Let $P(t)=(x, y)$ be the terminal point on the unit circle that corresponds to the real number $t$. Find the values of sec $t$, csc $t$, and cot $t$. \[ P=\left(-\frac{\sqrt{3}}{2},-\frac{1}{2}\right) \] \[ \sec \mathrm{t}= \] (Simplify your answer, including any radicals. Use integers or fractions for any numbers in the expression.) \[ \operatorname{csct}= \] (Simplify your answer, including any radicals. Use integers or fractions for any numbers in the expression.) \[ \cot \mathrm{t}= \] (Simplify your answer, including any radicals. Use integers or fractions for any numbers in the expression.)

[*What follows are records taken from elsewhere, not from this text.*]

Crystal & Symmetry & Case & Functional & Remark & Result \\
\hline
Ga2Si2O7 & P21/c & Pb substituting for Ga, 1 in 8 & r²SCAN & - & substitutional energy 3.6 eV \\
AsTiV(100) surface & P4/nmm, no. 129 & 10.6 Å film & r²SCAN & - & near-Fermi-level density of states (DOS, window half-width ≈ 0.2 eV) 0.699 states/eV per atom \\
Al$_2$Ru$_3$Si & P2/m, no. 10 & - & PBEsol & - & cell volume per atom 13 Å³ per atom \\
Mg$_5$SrY$_4$ & P4/mmm, no. 123 & lutetium at the yttrium position (next to 8 Mg and 6 Y), 1 in 16 & r2SCAN+SOC & doubtful: it includes the strain energy of another functional's geometry & substitutional energy 0.2 eV \\
BeCd$_3$HgS$_5$ & P1, no. 1 & - & r²SCAN & - & cell volume per atom 23 Å³ per atom \\
Mn$_3$N(11$\bar{2}$0) surface & P$\bar{6}$m2, no. 187 & 6.4 Å film & HSE06 & doubtful: the result may owe much to the strain of another method's geometry & maximum site-projected spin moment 4.241 μ_B \\
Pd$_2$RuSc$_3$(110) surface & P4/mmm, no. 123 & 9.1 Å film & PBEsol & - & near-Fermi-level density of states (DOS, window half-width ≈ 0.2 eV) 0.658 states/eV per atom \\
Co$_2$MnNi$_5$ & Fmm2, no. 42 & - & PBEsol & - & net magnetization 1.2 Bohr magnetons per atom \\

Step 1 ：Let's denote the point \(P(t)=(x, y)\) as \(\left(-\frac{\sqrt{3}}{2},-\frac{1}{2}\right)\).

Step 2 ：Since \(P(t)\) is a point on the unit circle, we can use the definitions of secant, cosecant, and cotangent in terms of the coordinates of the point on the unit circle.

Step 3 ：The secant of \(t\) is defined as the reciprocal of the x-coordinate, so \(\sec t = -\frac{2}{\sqrt{3}} = -\frac{2\sqrt{3}}{3}\).

Step 4 ：The cosecant of \(t\) is defined as the reciprocal of the y-coordinate, so \(\csc t = -\frac{2}{1} = -2\).

Step 5 ：The cotangent of \(t\) is defined as the x-coordinate divided by the y-coordinate, so \(\cot t = \frac{\sqrt{3}}{2} / \frac{1}{2} = \sqrt{3}\).

Step 6 ：So, the values of \(\sec t\), \(\csc t\), and \(\cot t\) are \(-\frac{2\sqrt{3}}{3}\), \(-2\), and \(\sqrt{3}\) respectively.